Yesterday morning as I got out of bed, I gave a little shiver. October was here and the mornings are getting chilly. I noticed my husband quickly grabbing the blankets and pulling them up to his chin. To add to the effect, he let out a huff of contentment. I paused, looking at him in puzzlement—usually I’m the one who’s always complaining of the cold.
“I’ve never seen you like this, all bundled up,” I observed only his eyes and forehead were visible under the quilt. “Why are you doing that?” I couldn’t help but ask.
“Because I sleep with an international blanket thief!” he announced petulantly. “I was cold all night! You cocooned yourself in all the blankets!” he continued. “I had to go get my old Army poncho liner to cover up!”
I thought he was exaggerating, but sure enough, at the foot of the bed was the camouflage poncho liner.
How could I possibly be able to wrestle blankets away from him? I thought to myself as I brushed my teeth. He is at least twice my size.  Maybe I get super strength during my slumber, ripping the blankets from him with no mercy?  
Nope, that can’t be right!
I thought back to what he called me—an international blanket thief. I had to admit I liked his turn of phrase; it had a James Bond-ish flare to it.

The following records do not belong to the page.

First-principles data

Y7LuAsP3Te4 (space group C2), middle pair; r²SCAN+SOC (remark: doubtful: it includes the strain energy of another functional's geometry); interaction energy of the pair (negative for attraction) -0.010 eV
InGa4As2Sb3 (space group Cm); DFT-HSE06; theoretical widest gap near the Fermi level 0.415 eV; theoretical gap between filled and empty levels 0.415 eV
HfTiSe2Te2 (space group P-3m1), neutral Se-on-Te antisite, 54-atom cell; DFT-r2SCAN; density of states within about 0.4 eV of the Fermi level 0.437 states/eV per atom
BaPdNiGa intermetallic (space group R3m), (11-20) slab, 8.6 Å film; DFT-HSE06 (remark: doubtful: it includes the strain energy of another functional's geometry); surface energy 0.85 J/m2
HfMoAs (hafnium molybdenum arsenide) (space group P-62m); DFT-r2SCAN; lattice constant a 7.088 Å; lattice constant c 3.475 Å; density 11.51 g/cm³; mean distance to the nearest neighbour 2.637 Å; shortest distance between two atoms 2.513 Å
SnTeS4, neutral tellurium antisite on the sulfur site (next to 1 Sn and 2 Te) in a sheet, 36-atom cell; HISS+SOC (remark: doubtful); electron affinity 5.04 eV
LiAuHg4In2S8 (space group Pm); DFT-PBEsol; transverse speed of sound in a polycrystal 1.503 km/s; elastic Debye temperature 174.0 K
(110) Ca2Sn2AsP surface (space group P4mm), 5.9 Å film; WC (remark: doubtful: it includes the strain energy of another functional's geometry); surface energy 0.52 J/m2
Mg2Pb5S4Se3 (space group R3m), neutral sulfur vacancy defect (site 3 of 4), 42-atom cell, from the pure elements; PET-OMAD-S (machine-learned potential); formation energy 2.01 eV
CsMnTe2 (cesium manganese telluride) (space group P-1), magnesium at the manganese position, 1 in 8; DFT-r2SCAN; lattice constant a 3.963 Å; lattice constant b 7.345 Å; lattice constant c 10.72 Å; mean distance from the doped site to its 5 nearest neighbours 2.883 Å; change in volume per atom 0.495 %
La2Pd4GaAl3 intermetallic (space group C222), hafnium at the lanthanum position, 1 in 6; DFT-r2SCAN; lattice constant a 6.056 Å; lattice constant b 6.294 Å; lattice constant c 10.07 Å; mean distance from the doped site to its 18 nearest neighbours 3.322 Å; change in volume per atom -2.492 %
RhPt8Al2 intermetallic (space group C2/m); HSE12s; theoretical band gap 0.00 eV
(110) Pd4SiP surface (space group I4_1/amd), 4.0 Å film; optB88-vdW; density of states within about 0.2 eV of the Fermi level 0.526 states/eV per atom
Ta6TiC7 (tantalum titanium carbide) (space group R-3m); DFT-HSE06; density of states within about 0.4 eV of the Fermi level 0.256 states/eV per atom
Hf3TiSe8 (space group P1); DFT-HSE06; theoretical band gap 1.11 eV
MgAu2AgAl2 intermetallic (space group P-3m1), (10-10) slab, 15.5 Å film; PET-OMat-S (machine-learned potential); surface energy 1.02 J/m2
Ba4Sr2Ca3 (space group C2/m); PET-OMat-S (machine-learned potential); volume 54.3 Å³/atom
Hf3ZrS2Se6 (space group P3m1), bromine at the sulfur position (site 1 of 2), 1 in 8; r²SCAN+rVV10 (remark: doubtful: the moment doesn't fit the electron count, so bands are partly filled on this k-mesh); net spin moment of the cell 0.523 μB; largest spin moment on one atom 0.087 μB
AgAlS2 (silver aluminum sulfide) (space group P3m1), carbon at the sulfur position (4-fold site), 1 in 18; DFT-HSE06; theoretical widest gap near the Fermi level 1.146 eV; theoretical gap between filled and empty levels 0.000 eV; net spin moment of the cell 2 μB; largest spin moment on one atom 0.520 μB [measured: undoped AgAlS2 (I-42d): band gap = 3.13 eV (single crystal, room-temperature gap)]
TiAu8 intermetallic (space group I4/mmm); DFT (LDA); density of states within about 0.4 eV of the Fermi level 0.688 states/eV per atom
Ag2GeS2Te (space group Imm2), Cd substituting for Ag, 25% Cd; DFT-r2SCAN; lattice constant a 4.483 Å; lattice constant b 11.95 Å; lattice constant c 5.783 Å; mean distance from the doped site to its 4 nearest neighbours 2.645 Å; change in volume per atom 2.127 %
YMnNi4 intermetallic (space group F-43m), calcium at the yttrium position, 1 in 4; SOGGA; density of states within about 0.4 eV of the Fermi level 0.850 states/eV per atom; spin polarisation near the Fermi level -33.75 %; net spin moment of the cell 22.27 μB; largest spin moment on one atom 3.813 μB
TaPdNiTe3 (space group P21/m); r²SCAN+D3(BJ); density of states within about 0.4 eV of the Fermi level 0.443 states/eV per atom
ordered GaP0.4As0.6 (space group Imm2); PET-OMAD-S+D3(BJ) (machine-learned potential); bulk modulus 75 GPa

Maybe that’s how I get the blankets—as my husband is drifting off to sleep, I spring into action. I clandestinely shift the blankets away from him. Ever so gingerly, I wrap myself up in them, enjoying their warmth throughout the night. (Mind you, I’m asleep during all this, so I’m just guessing here!)
 I feel bad for my husband, really I do. I don’t want him to freeze during this winter. Before Interpol comes after me, I figure we’ll need to invest in another quilt!